Notice how all we needed to do was change the reduce_output_stream to disco.schemes.scheme_discodb.discodb_stream(), and turn the count into a str. Remember, DiscoDBs only store byte sequences as keys and values, its up to the user to serialize objects; in this case we just use str.

Query a DiscoDB

Next, lets write a job to query the DiscoDBs.

"""
This example could be run and the results printed from the `examples/util` directory in Disco:

python query_ddb.py <query> <input> ...
"""
import sys
from disco.core import Job, Disco, result_iterator

from disco.worker.classic.func import nop_map
from disco.schemes.scheme_discodb import input_stream

class Query(Job):
    map_input_stream = (input_stream, )
    map = staticmethod(nop_map)

    @staticmethod
    def map_reader(discodb, size, url, params):
        for k, vs in discodb.metaquery(params):
            yield k, list(vs)

if __name__ == '__main__':
    from query_ddb import Query
    job = Query().run(input=sys.argv[2:], params=sys.argv[1])
    for k, vs in result_iterator(job.wait()):
        print('{0}\t{1}'.format(k, sum(int(v) for v in vs)))

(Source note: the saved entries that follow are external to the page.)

Al 2.771 5.834 6
Al 10.744 7.681 6
Al 0.428 8.041 6
Al 4.978 8.177 6
Al 8.177 8.537 6
Al 2.635 10.384 6
Al 5.834 10.744 6
Al 10.384 10.88 6
Al 0.068 11.24 6
Al 8.041 13.087 6
Al 11.24 13.447 6
Cu 0 0 7.218
Cu 9.461 1.352 7.218
Cu 5.406 2.703 7.218
Cu 1.352 4.055 7.218
Cu 10.812 5.406 7.218
Cu 6.758 6.758 7.218
Cu 2.703 8.109 7.218
Cu 12.164 9.461 7.218
Cu 8.109 10.812 7.218
Cu 4.055 12.164 7.218
Al 3.987 0.924 8.435
Al 7.186 1.284 8.435
Al 11.736 1.419 8.435
Al 1.419 1.779 8.435
Al 9.393 3.627 8.435
Al 12.591 3.987 8.435
Al 3.627 4.122 8.435
Al 6.826 4.482 8.435
Al 1.284 6.33 8.435
Al 4.482 6.69 8.435
Al 9.033 6.826 8.435
Al 12.232 7.186 8.435
Al 6.69 9.033 8.435
Al 9.889 9.393 8.435
Al 0.924 9.529 8.435
Al 4.122 9.889 8.435
Al 12.096 11.736 8.435
Al 1.779 12.096 8.435
Al 6.33 12.232 8.435
Al 9.529 12.591 8.435
Cu 0 0 9.653
Cu 9.461 1.352 9.653
Cu 5.406 2.703 9.653
Cu 1.352 4.055 9.653
Cu 10.812 5.406 9.653
Cu 6.758 6.758 9.653
Cu 2.703 8.109 9.653
Cu 12.164 9.461 9.653
Cu 8.109 10.812 9.653
Cu 4.055 12.164 9.653
Al 5.457 0.436 10.811
Al 3.1 2.666 10.829
Al 7.663 2.811 10.768
Al 10.899 3.131 10.814
Al 5.272 5.003 10.797
Al 8.528 5.34 10.849
Al 0.41 8.021 10.849
Al 4.965 8.194 10.79
Al 8.257 8.504 10.809
Al 2.578 10.413 10.77
Al 5.825 10.757 10.849
Al 10.441 11.004 10.806
Al 0.031 11.262 10.847
Al 7.999 13.131 10.752
Al 2.256 0.067 10.877
Al 13.456 2.261 10.863
Al 13.096 5.449 10.876
Al 2.741 5.835 10.931
Al 10.808 7.645 10.918
Al 11.272 0.083 11.017
Cu 13.509 13.491 12.029
Cu 9.461 1.462 12.148
Cu 5.325 2.675 12.07
Cu 10.813 5.389 12.105
Cu 6.724 6.781 12.142
Cu 2.667 8.111 12.127
Cu 12.158 9.462 12.139
Cu 1.37 4.043 12.173
Cu 8.152 10.853 12.175
Cu 4.052 12.185 12.167
Al 6.589 9.152 13.018
Al 9.861 9.283 12.992
Al 3.885 0.923 13.066
Al 9.117 3.731 13.148
Al 12.444 3.772 13.074
Al 1.003 9.703 13.06
Al 6.423 12.512 13.065
Al 9.443 12.736 13.093
Al 7.237 1.565 13.229
Al 6.367 4.541 13.243
Al 1.169 6.361 13.183
Al 3.993 9.984 13.152
Al 1.373 1.751 13.284
Al 8.858 6.519 13.31
Al 12.197 7.186 13.391
Al 4.606 7.327 13.389
Al 12.404 11.585 13.396
Al 1.754 12.307 13.484
Al 3.507 3.603 13.588
Al 12.217 1.279 13.909
O 10.807 12.266 14.189
O 4.811 4.763 14.329
O 9.609 7.902 14.303
O 9.023 5.158 14.611
O 0.427 1.149 14.769
C 4.382 6.016 14.966
C 10.867 7.53 15.018
C 11.639 13.193 15.051
C 0.745 13.276 15.112
O 2.585 3.583 15.169
C 12.973 12.452 15.179
F 10.942 9.887 15.37
C 2.993 5.923 15.518
C 9.923 5.268 15.642
C 2.297 4.761 15.695
F 6.635 6.292 15.741
F 9.926 2.927 15.809
C 10.757 6.301 15.829
F 13.499 4.195 15.908
H 2.637 6.816 16.033
C 11.168 8.677 15.971
H 12.995 11.729 16.008
F 9.549 0.198 16.068
C 5.327 6.276 16.141
F 2.673 0.507 16.299
C 10.851 13.359 16.33
F 12.464 8.654 16.369
C 1.52 13.304 16.412
C 9.858 4.083 16.56
C 1.052 4.727 16.574
H 11.438 6.239 16.68
F 5.062 7.484 16.698
F 1.874 12.033 16.768
F 0.676 5.96 16.997
F 11.395 0.81 17.102
F 5.242 5.343 17.115
F 10.405 8.679 17.09
F 10.781 12.231 17.085
F 8.68 4.024 17.225
F 0.834 0.317 17.454
F 10.853 4.049 17.457
F 1.261 3.959 17.658

A slab (Al80C15Cu30F18H3O6), relaxed in rev-vdW-DF2 with the first 60 atoms held:
152
Lattice="13.5152 0 0 0 13.5152 0 0 0 25" pbc="T T F"
Al 2.275 0.068 6
Al 5.474 0.428 6
Al 13.447 2.275 6
Al 3.131 2.635 6
Al 7.681 2.771 6
Al 10.88 3.131 6
Al 5.338 4.978 6
Al 8.537 5.338 6
Al 13.087 5.474 6
Al 2.771 5.834 6
Al 10.744 7.681 6
Al 0.428 8.041 6
Al 4.978 8.177 6
Al 8.177 8.537 6
Al 2.635 10.384 6
Al 5.834 10.744 6
Al 10.384 10.88 6
Al 0.068 11.24 6
Al 8.041 13.087 6
Al 11.24 13.447 6
Cu 0 0 7.218
Cu 9.461 1.352 7.218
Cu 5.406 2.703 7.218
Cu 1.352 4.055 7.218
Cu 10.812 5.406 7.218
Cu 6.758 6.758 7.218
Cu 2.703 8.109 7.218
Cu 12.164 9.461 7.218
Cu 8.109 10.812 7.218
Cu 4.055 12.164 7.218
Al 3.987 0.924 8.435
Al 7.186 1.284 8.435
Al 11.736 1.419 8.435
Al 1.419 1.779 8.435
Al 9.393 3.627 8.435
Al 12.591 3.987 8.435
Al 3.627 4.122 8.435
Al 6.826 4.482 8.435
Al 1.284 6.33 8.435
Al 4.482 6.69 8.435
Al 9.033 6.826 8.435
Al 12.232 7.186 8.435
Al 6.69 9.033 8.435
Al 9.889 9.393 8.435
Al 0.924 9.529 8.435
Al 4.122 9.889 8.435
Al 12.096 11.736 8.435
Al 1.779 12.096 8.435
Al 6.33 12.232 8.435
Al 9.529 12.591 8.435
Cu 0 0 9.653
Cu 9.461 1.352 9.653
Cu 5.406 2.703 9.653
Cu 1.352 4.055 9.653
Cu 10.812 5.406 9.653
Cu 6.758 6.758 9.653
Cu 2.703 8.109 9.653
Cu 12.164 9.461 9.653
Cu 8.109 10.812 9.653
Cu 4.055 12.164 9.653
Al 8.248 8.486 10.732
Al 2.311 0.169 10.809
Al 13.336 2.351 10.779
Al 7.688 2.797 10.795
Al 13.072 5.46 10.844
Al 0.418 8.005 10.786
Al 5.796 10.637 10.829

Now let’s try creating our word count db from scratch, and querying it:

$ cd disco/examples/util
$ disco run wordcount_ddb.WordCount http://discoproject.org/media/text/chekhov.txt
WordCount@515:66e88:d39
$ disco results @ | xargs python query_ddb.py 'word'
word    18
$ disco results @?WordCount | xargs python query_ddb.py 'this | word'
this | word     217

Hint

The special arguments @ and @?<string> are replaced by the most recent job name and the most recent job with name matching <string>, respectively. See discocli.

There are a few things to note in this example. First of all, we use a disco.worker.classic.func.nop_map(), since we do all the real work in our map_reader. We use a builtin disco.worker.task_io.input_stream(), to return a DiscoDB from the file on disk, and that’s the object our map_reader gets as a handle.

Notice also how we turn vs into a list. This is because discodb.DiscoDB.metaquery() returns lazy objects, which cannot be pickled.

Finally, notice how we run the disco.job.Job. We make the input and params runtime parameters, since we are pulling them from the command line. When we iterate over the results, we deserialize our counts using int, and sum them together.

Make sure you understand why we sum the counts together, why there could possibly be more than one count in the result (even though we only had one global reduce in our word count job).

Hint

Look at the second query we executed on the command line.